Director / writer : Douglas Hart

Curiously enough, a 75-minute play of this name was directed by Stephen Frears in 1979 as an episode of Play for Today.

Be that as it may, because looking for the dates of these shorts has unearthed other exact or similiar matches on IMDb, it adeptly explores the characters' assumptions and ours about what is happening, and it is often what we - or they - hear, or imagine that they hear.

We are straight into the film, with Alan Tripney's head seen sideways on a stained piece of wood, and the sounds, as he rouses, of a raised Scottish male voice from below. Tripney makes clear both that he is used to this, and that he despises the man.

We begin to make assumptions about who this man is, where Tripney is, and, eventually, what he is doing when he picks up the phone and - unusually enough - literally dials a number, from memory. (As to how long the number was, marks off for not paying attention, but I had thought him pissed off enough to be ringing downstairs, although it was unlikely that he would know the number.)
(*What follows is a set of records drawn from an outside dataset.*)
Computed values

cubic Ba6 Ru1 Sn2 (space group Fm-3m, no. 225), (110) face by r2SCAN+rVV10 -> specific surface energy 0.52 J/m2
orthorhombic Mn1 N3 Th2 (space group Immm, no. 71), (110) face by r2SCAN+rVV10 -> specific surface energy 1.66 J/m2
Pd4Al3Ge (space group R3), (11-23) surface by r2SCAN meta-GGA -> specific surface energy 1.44 J/m2
orthorhombic Fe1 Sc1 Si1 (space group Pnma, no. 62), (201) face by r2SCAN meta-GGA -> specific surface energy 2.04 J/m2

Computed values

When Cs3Na2Ti8O18 (C2/m) is calculated with r²SCAN, the bulk modulus K is 59 GPa.
We ran HSE on As2Te3 (P-31c) and found that its calculated direct band gap is 0.79 eV. Experimentally, As2Te3 (C2/m) has a band gap of 1.0 eV (298 K).
When Mg3In2Ge3Te9 (P3m1) is calculated with r²SCAN+rVV10, the volume per atom is 30.1 Å³/atom.
When PdPt4Ag5F2 (P-3m1) is calculated with r²SCAN (remark: the magnetic order is undecided), the maximum local magnetic moment is 0.26 Bohr magnetons, the saturation magnetic polarisation Js is 0.03 T, the magnitude of the spin polarization at the Fermi level is 26 % and the E(lowest non-FM order) − E(FM) is 1 meV per magnetic atom.
We ran r²SCAN on BiAl2SbO6 (P4/m) and found that its ΔEf is -2.30 eV atom⁻¹.
When In3Ge2Te6 (R-3m) (spin-unpolarized) is calculated with r²SCAN+rVV10, the volume per atom is 29.4 Å³/atom.
We ran r²SCAN+rVV10 on AgCu4O5 (I4/m) and found that its ΔEf is -0.53 eV atom⁻¹.
We ran r²SCAN-L on MgPt (P4/mmm) and found that its calculated band gap is 0.00 eV.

We ran SG4 on α-quartz germania (#152) (+3% biaxial strain in the (0001) plane, other dimensions held) and found that its energy difference ΔE with respect to the unstrained lattice is 4.407 meV/atom and its average in-plane stress (tensile positive) is 2.034 GPa. We ran r2SCAN meta-GGA on Ir₂Cu₂Ni (#166) and found that its lowest zone-centre optic mode frequency (negative when imaginary) is 68.64 cm^-1. We ran r2SCAN meta-GGA on Au₂Cu₂SnSb (#107) and found that its E_f is -0.03 eV/atom. We ran r2SCAN meta-GGA on GaAlSe₃ (#155) (remark: without LO-TO splitting) and found that its ω_max(Γ) is 307 cm^-1. We ran PBEsol+SOC on SrAsH (#11) and found that its G_Hill is 22.29 GPa, its modulus of elasticity (Hill average) is 55.68 GPa, its Voigt-Reuss-Hill Poisson ratio ν_VRH is 0.249, its longitudinal sound speed in the polycrystalline material is 3.967 km s⁻¹ and its isotropic aggregate VS is 2.293 km s⁻¹. When MoNbAl₆ (#12) is calculated with PBEsol+SOC, the D(E) averaged from about 0.2 eV below to about 0.2 eV above EF is 0.283 states/eV per atom, the maximum local spin moment is 0.399 Bohr magnetons and the max. abs. orbital moment on a single atom is 0.000 Bohr magnetons. When LaPdSi (#109) (+2.25% uniaxial strain along [110]) is calculated with r2SCAN+SOC, the D(E) averaged from about 0.2 eV below to about 0.2 eV above EF is 0.588 states/eV per atom, the energy difference ΔE with respect to the unstrained lattice is 2.944 meV/atom and the applied uniaxial stress (σ > 0 for tension) is 1.903 GPa. When gray selenium (+1.5% uniaxial strain along [1-100]) is calculated with r2SCAN+rVV10 (remark: doubtful: it relaxed to a cell whose proportions differ from the given one's by over 8%), the calculated Eg (direct) is 1.255 eV. Measurements on unstrained Se (P3221) find a smallest direct gap of 1.95 eV (at an unstated temperature).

Formula & Symmetry & System & Method & Remark & Result \\
\hline
MgScS$_2$ & No. 166 & (11$\bar{2}$0) facet, slab thickness = 3.6 Å & r2SCAN & - & vacuum work function 2.75 eV \\
Si3C4 & Imm2 & B substituting for C (site 6 of 8), 6.25% B & HSE06 & - & mean density of states in a window of roughly ±0.4 eV centred on E$_F$ 0.026 states/eV per atom \\
CaHf2Ir2 & I4/mmm & - & LDA & - & mean density of states in a window of roughly ±0.4 eV centred on E$_F$ 0.603 states/eV per atom \\
Ba$_3$InS$_4$Cl & No. 140 & neutral interstitial Li (Li$_{\mathrm{i}}$), 36-site supercell & r2SCAN+D4 & - & theoretical max. energy gap near E$_F$ 2.145 eV; theoretical energy gap between occupied and unoccupied states 0.626 eV \\
Cs$_3$TlK$_4$S$_4$ & No. 6 & - & TASK & doubtful & electron effective mass 3.79 m_0 \\
6R-TaS$_2$ & - & Gd substitutional on Ta (Gd$_{\mathrm{Ta}}$) (site 1 of 2), 1-in-8 replacement & rVV10 & - & mean density of states in a window of roughly ±0.4 eV centred on E$_F$ 0.469 states/eV per atom; spin polarization P close to the Fermi level -0.36 % \\
BaAuSn & No. 187 & - & r2SCAN & doubtful: it relaxed to a cell whose proportions differ from the given one's by over 8% & formation enthalpy -0.78 eV/atom \\
ordered Hf$_{1.5}$Zr$_{0.5}$NbVN$_4$ & No. 1 & - & MACE-MPA-0 (machine-learned potential) & - & volume per atom 11.0 Å³ per atom \\
ZrCo2Al & Fm-3m & (110) surface, 4.2 Å film & HSE06 & - & mean density of states in a window of roughly ±0.2 eV centred on E$_F$ 0.504 states/eV per atom; spin polarization P close to the Fermi level -22.58 %; maximum site-projected spin moment 1.505 μ_B \\
SrLaPt$_2$P$_2$ & No. 194 & neutral interstitial O (O$_{\mathrm{i}}$), relative to the pure elements, supercell of 36 atoms & rev-vdW-DF2 & doubtful: it includes the strain energy of another functional's geometry & formation enthalpy -3.12 eV \\
Ta$_3$Nb$_2$TiC$_6$ & No. 1 & neutral vacant C site (Va$_{\mathrm{C}}$) (site 5 of 6), 24-site supercell & SCAN+rVV10 & - & mean density of states in a window of roughly ±0.4 eV centred on E$_F$ 0.314 states/eV per atom \\
K$_2$PdF$_3$Br & No. 38 & - & r2SCAN+D3(BJ) & doubtful & electron effective mass 1.20 m_0 \\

DFT results

B2GP-PLYP-D3(BJ)//ωB97X-D3(BJ) run on dissociation of gaseous Si2H5(NiPr2) into SiH2(NiPr2) and SiH3, parent molecule: (diisopropylamino)disilane (remark: not checked against measurements) finished: bond dissociation energy at 0 K = 3.09 eV
DFT-LDA run on polar orthorhombic (Pca21) HfO2 with Nd on 18.8% of the cation sites and compensating vacancies on 4.69% of the O sites, stress-free, one quasi-random Hf26Nd6O61 cell (remark: not checked against measurements; the polar phase is strongly distorted) finished: Hill bulk modulus = 218 GPa, Hill shear modulus = 93 GPa
HSE06 hybrid DFT run on N on O's site in amorphous In-Ga oxide (In:Ga = 1:5), at an O site originally bonded to Ga at 1.89 Å, Ga at 1.93 Å, Ga at 2.06 Å, Ga at 2.28 Å (remark: a learned potential made the glass; not checked against measurements, and a related check on crystals missed; a single hole may be bound too weakly; one site in one model; includes a lasting rearrangement of the glass) finished: transition level below conduction band (+1/0) = 1.51 eV, transition level above valence band (+1/0) = 1.64 eV
r2SCAN ΔSCF run on monoclinic HfO2(001) between TaC(001) electrodes, O atom (bonded to 4 Hf at 2.07 to 2.36 Å; 5.0 Å into the monoclinic HfO2(001) from the electrode's outer plane) in a stack (remark: atoms' shifts narrowly missed their lab check; one small model of the interface; the shift's zero is unsure by a few tenths of an eV) finished: core-level O 1s binding-energy shift (relative to the mean line 3 to 5.5 Å from the metal in the monoclinic HfO2(001)) = 0.36 eV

First-principles data

Q: What does DFT-r2SCAN give for La2Y2Mg [C2/m]?
A: The calculated band gap is 0.00 eV.

Q: What does DFT-HSE06 give for monoclinic C8H9NS [P21/c]?
A: The calculated band gap is 4.07 eV.

Task: estimate the DFT-HSE06 result for orthorhombic Al1 Cs1 Ge1 Se3 [Cmcm].
Answer: calculated band gap 1.29 eV

Q: What does r²SCAN+U+rVV10 give for hexagonal Cr2 Cs3 I9 [P63/mmc]?
A: The calculated band gap is 1.10 eV.

Task: estimate the DFT-HSE06 result for monoclinic Ge2 Ni1 Ti2 [C2/m].
Answer: calculated band gap 0.00 eV

Task: estimate the DFT-HSE06 result for BiMg2MnO6 [Cmcm].
Answer: calculated band gap 3.51 eV

Task: estimate the DFT-HSE06 result for monoclinic Ba2 Cr1 Se6 Ta1 [C2/m].
Answer: calculated band gap 1.14 eV

Q: What does DFT-HSE06 give for monoclinic As1 O5 Te1 [C2/c]?
A: The calculated band gap is 0.00 eV.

Calculated properties

ordered Ta$_{0.5}$Nb$_{0.5}$C (110) surface [P4/mmm], 8.9 Å thick by DFT (LDA) (remark: doubtful) → DOS within ~0.2 eV of E$_F$ 0.421 states/eV per atom
PtGe$_2$ (100) surface [Pnnm], 11.7 Å thick by DFT-PBE → DOS within ~0.2 eV of E$_F$ 0.501 states/eV per atom
ScNbSi$_4$ (010) surface [Amm2], 7.3 Å thick by DFT-PBE → DOS within ~0.2 eV of E$_F$ 0.648 states/eV per atom
h-GaTe by PBEsol+D3(BJ) (remark: doubtful) → DOS within ~0.2 eV of E$_F$ 0.019 states/eV per atom
NaMoO$_2$ (11$\bar{2}$0) surface [R$\bar{3}$m], 4.2 Å thick by DFT (LDA) → DOS within ~0.2 eV of E$_F$ 0.572 states/eV per atom
D022 ZrAl$_3$ (100) surface, 5.9 Å thick by DFT (r2SCAN) → DOS within ~0.2 eV of E$_F$ 0.625 states/eV per atom
InSn (100) surface [C2/m], 10.8 Å thick by revPBE → DOS within ~0.2 eV of E$_F$ 0.488 states/eV per atom
BaSr, (010) film, about 13 Å thick ({110} on the underlying cubic axes), with Ca for the outermost Ba by DFT-PBE → DOS within ~0.2 eV of E$_F$ 1.216 states/eV per atom
ordered Ga$_{0.2}$Al$_{0.8}$, slab model of the (001) surface, ~12 Å thick ({311} of the parent cubic lattice), outermost Al replaced by In by DFT-PBEsol (remark: doubtful) → DOS within ~0.2 eV of E$_F$ 0.344 states/eV per atom
orthorhombic NiGe by RPBE → DOS within ~0.2 eV of E$_F$ 0.300 states/eV per atom
body-centered cubic Au by revPBE → DOS within ~0.2 eV of E$_F$ 0.287 states/eV per atom, avg. Fermi velocity v$_F$ 14.04 10⁵ m/s
MoN (110) surface [I4/mmm], 8.0 Å thick by DFT-PBEsol → DOS within ~0.2 eV of E$_F$ 0.510 states/eV per atom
[HISS] TaPd6Cu5 intermetallic, (010) slab, t_film ≈ 12 Å, surface ∥ parent {110}_tet: calculated bandgap = 0.00 eV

Computed values

Q: What does r2SCAN+SOC give for the (100) face of AlRu2La2 (space group Immm, no. 71) (4.0 Å thick)?
A: The density of states N(E) averaged over approximately EF ± 0.2 eV is 0.724 states/eV per atom.

Task: estimate the HSE06 hybrid DFT result for PdY2Ge (space group P21/m, no. 11).
Answer: density of states N(E) averaged over approximately EF ± 0.2 eV 0.157 states/eV per atom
| crystal | symmetry | system | functional | remark | result |
|---|---|---|---|---|---|
| ordered Zr0.5Ti0.5Ir3 | Fm-3m | under uniaxial strain of +0.8% in the [001] direction | DFT (PBEsol) | - | electronic DOS in a window of about ±0.2 eV centered on the Fermi energy 0.723 states/eV per atom; E_strain 0.761 meV/atom; uniaxial stress (tension positive) 2.234 GPa |
| InB3N3P | Amm2 | - | DFT (r2SCAN) | - | electronic DOS in a window of about ±0.2 eV centered on the Fermi energy 0.320 states/eV per atom |
| ordered SrHf0.5Zr0.5Sb2 | P2/m | - | DFT (PBEsol) | - | electronic DOS in a window of about ±0.2 eV centered on the Fermi energy 0.219 states/eV per atom |
| BaSn | P63/mmc | fixed BaBi cell | DFT (r2SCAN) | doubtful | electronic DOS in a window of about ±0.2 eV centered on the Fermi energy 1.517 states/eV per atom |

Computed values

chalcopyrite LiGaTe2 (space group I-42d)
functional: GGA-PBEsol
total (electronic + ionic) dielectric constant: 10.0

UCsO<sub>3</sub>Br (space group P2<sub>1</sub>/m), uniaxial strain ∥ [010]: +2%
functional: GGA-PBEsol
total (electronic + ionic) dielectric constant: 11.0

KBaP (space group F-43m)
functional: SOGGA
remark: doubtful
total (electronic + ionic) dielectric constant: 10.7

SrGeH6 (space group Fm-3m)
functional: PBEsol+D3(BJ)-ATM
total (electronic + ionic) dielectric constant: 8.4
Q: What does GGA-PBE give for a (110) thin film of NiFe (slab thickness ca. 9 Å, Miller indices {100} in the underlying cubic lattice, Cu substitution at the outermost Fe positions)?
A: The total magnetic moment per atom is 1.15 μ_B/atom.

Q: What does LDA (VWN) give for Fe3Ni5 [P2/m, no. 10]?
A: The total magnetic moment per atom is 1.28 μ_B/atom.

1. EuCrAmSnO6 (F-43m), 151Eu Mössbauer spectrum: DFT-r2SCAN isomer shift against EuF3 (Eu) -9.8 mm/s, quadrupole coupling (Eu) 0.14 mm/s, field gradient Vzz (Eu) 0.114 ×10²¹ V/m², field gradient's asymmetry (Eu) 0.00
2. EuHgNaSb (F-43m), 151Eu Mössbauer effect: r2SCAN+rVV10 isomer shift against EuF3 (Eu) -9.8 mm/s, quadrupole coupling (Eu) 0.00 mm/s
3. EuZnSi (P63/mmc), 151Eu Mössbauer spectrum: DFT-r2SCAN isomer shift against EuF3 (Eu) -8.4 mm/s, quadrupole coupling (Eu) -1.34 mm/s, field gradient Vzz (Eu) -1.07 ×10²¹ V/m², field gradient's asymmetry (Eu) 0.00
4. Cl<sub>2</sub>Cs<sub>2</sub>EuI<sub>2</sub> (I4/mmm), 151Eu Mössbauer effect: r2SCAN+rVV10 isomer shift against EuF3 (Eu) -13.1 mm/s, quadrupole coupling (Eu) 7.14 mm/s, field gradient Vzz (Eu) 5.68 ×10²¹ V/m², field gradient's asymmetry (Eu) 0.00
5. EuI<sub>6</sub>Sn<sub>2</sub> (R-3m), 151Eu Mössbauer effect: r2SCAN+rVV10 isomer shift against EuF3 (Eu) -13.0 mm/s, quadrupole coupling (Eu) -0.45 mm/s, field gradient Vzz (Eu) -0.36 ×10²¹ V/m², field gradient's asymmetry (Eu) 0.00
6. Ba<sub>2</sub>EuO<sub>4</sub> (I4/mmm), 151Eu Mössbauer effect: DFT-r2SCAN isomer shift against EuF3 (Eu) 7.6 mm/s
7. tetragonal CsKEu2Sb2 (P4mm), 151Eu Mössbauer spectrum: r2SCAN+rVV10 isomer shift against EuF3 (Eu) -9.4 mm/s, quadrupole coupling (Eu) 6.34 mm/s, field gradient Vzz (Eu) 5.05 ×10²¹ V/m², field gradient's asymmetry (Eu) 0.07
8. Ba<sub>3</sub>EuO<sub>9</sub>Pa<sub>2</sub> (C2), 151Eu Mössbauer effect: DFT-r2SCAN isomer shift against EuF3 (Eu) -9.0 mm/s, quadrupole coupling (Eu) -9.39 mm/s, field gradient Vzz (Eu) -7.47 ×10²¹ V/m², field gradient's asymmetry (Eu) 0.83
9. CaEu(CN2)Cl2 (Cm), 151Eu Mössbauer spectrum: DFT-r2SCAN isomer shift against EuF3 (Eu) -13.2 mm/s, quadrupole coupling (Eu) 5.40 mm/s, field gradient Vzz (Eu) 4.29 ×10²¹ V/m², field gradient's asymmetry (Eu) 0.04
10. EuH<sub>6</sub>KN<sub>3</sub> (P2<sub>1</sub>/c), 151Eu Mössbauer effect: DFT-r2SCAN isomer shift against EuF3 (Eu) -10.3 mm/s, quadrupole coupling (Eu) -16.90 mm/s, field gradient Vzz (Eu) -13.5 ×10²¹ V/m², field gradient's asymmetry (Eu) 0.76
11. Be<sub>3</sub>EuO<sub>4</sub> (P-62c), 151Eu Mössbauer effect: DFT-r2SCAN isomer shift against EuF3 (Eu) -13.0 mm/s, quadrupole coupling (Eu) -11.88 mm/s, field gradient Vzz (Eu) -9.45 ×10²¹ V/m², field gradient's asymmetry (Eu) 0.00
12. CaEuO<sub>7</sub>P<sub>2</sub> (P-1), 151Eu Mössbauer effect: DFT-r2SCAN isomer shift against EuF3 (Eu) -14.7 mm/s, quadrupole coupling (Eu) -12.91 mm/s, field gradient Vzz (Eu) -10.3 ×10²¹ V/m², field gradient's asymmetry (Eu) 0.83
Simulation summary

HSE06+D3 run on C18H16N2S4 [P-1] finished: calculated band-gap energy = 1.52 eV
GW (G0W0@HSE06) run on Ag3 F7 Ge1 [#160], +3% uniaxial strain parallel to [11-20] finished: calculated band-gap energy = 3.92 eV
DFT (PBEsol) run on Co1 Cr1 Ge1 [#194] finished: calculated band-gap energy = 0.00 eV
DFT (PBEsol) run on Ba2 O6 Pr1 Ru1 [#123], +3% uniaxial strain parallel to [100] finished: calculated band-gap energy = 0.00 eV
hybrid DFT (HSE06) run on Ga2 La1 Pd1 Si1 [#107] finished: calculated band-gap energy = 0.00 eV
HSEsol run on Ag2 Br4 Cs1 Tl1 [#23] finished: calculated band-gap energy = 3.30 eV
DFT (PBEsol) run on Hf4 Mo1 Nb4 [#139], +2.4% uniaxial deformation along [100], cell otherwise fixed finished: calculated band-gap energy = 0.00 eV
DFT (PBEsol) run on Al1 Ga1 Ni2 Sn1 [#10] finished: calculated band-gap energy = 0.00 eV
hybrid DFT (HSE06) run on Hg2 Pb1 Te3 [#164] finished: calculated band-gap energy = 0.00 eV
DFT (PBEsol) run on In3 Pd4 [#139], at the lattice parameters of Ag4In3 finished: calculated band-gap energy = 0.00 eV
GFN1-xTB (tight binding) run on S3 Se1 W6 [#38] finished: calculated band-gap energy = 0.00 eV
DFT (PBEsol) run on Bi1 O6 Pb2 Ta1 [#123], at a pressure of 4 GPa finished: calculated band-gap energy = 0.00 eV
HLE17 run on C8H4N2 [#14], at a pressure of 4.5 GPa finished: calculated band-gap energy = 3.06 eV
WC run on 2H delafossite copper aluminum oxide, [1-100]–[0001] shear strain: +6.75% finished: calculated band-gap energy = 1.89 eV
DFT (PBEsol) run on Fe1 H6 Pb2 [#225] finished: calculated band-gap energy = 0.66 eV
DFT (r2SCAN) run on Ba2 Lu1 O6 W1 [#123], +1% uniaxial strain parallel to [100] finished: calculated band-gap energy = 0.00 eV
DFT (PBEsol) run on Hg1 Pb5 S4 Se2 [#187] (remark: doubtful: the gap is so narrow that the bands may be crossed or inverted) finished: calculated band-gap energy = 0.02 eV
OFR2 run on Hf1 S3 Se1 Ti1 [#6], under biaxial strain of +1% in the (100) plane finished: calculated band-gap energy = 0.32 eV
HSE06+D3(BJ) run on ZrI2 [R3m] finished: calculated band-gap energy = 0.96 eV [measured: ZrI2 (α (β-MoTe2 type), P21/m): band gap 0.1 eV (approximate, electrical)]
DFT (PBEsol) run on post-perovskite alumina, at a pressure of 3 GPa finished: calculated band-gap energy = 4.61 eV [measured: Al2O3 (corundum (alpha), R-3c) at ambient pressure: optical gap 8.8 eV (300 K, optical spectroscopy)]
HSEsol run on CdSiO3 [P21/c], -2% uniaxial strain along [010] finished: calculated band-gap energy = 4.30 eV [measured: unstrained CdSiO3 (P21/c): band gap 5.1 eV (powder, 10 K, synchrotron UV-VUV luminescence excitation edge)]
DFT-LDA run on Cd3 Pb3 S1 Se5 [#156] finished: calculated band-gap energy = 0.58 eV
optB88-vdW run on Mo1 Pd1 Te4 [#14] finished: calculated band-gap energy = 0.00 eV
optPBE-vdW run on Al6 Mo1 Ti1 [#67], at a pressure of 8 GPa finished: calculated band-gap energy = 0.00 eV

In the meantime, we have been introduced to Peter Mullan, exercising his tyranny (and not seeing how it is received by Caroline Paterson) from a chair that bears a passing resemblance to the one in Tripney's room, and refusing a suggestion that he should watch The Queen, so we believe that we know where we are, for his cantankerous reign is conducted firmly, but not by shouting.

(There is, though, a feeling that Paterson just lets him think that his assured condescension rules the roost, and that asking him about the Christmas broadcast was done to irritate without him realizing.)

Once he stirs himself to answer the phone, there is just about a conversation during which Tripney and he talk to each other, though it is clear that they have nothing to say, and that the one question that gets asked - why the son isn't there - would have been better not asked. And then these males have it all turned on their heads, and the stunned response that comes from them is, seemingly, their pride jolted too much for their ease.

I'd gladly see this again, this time to see how it builds to an end. All three principals are excellent, with Tripney seeming like a son who would have such a father, but the accolade must go to Mullan, for embodying him.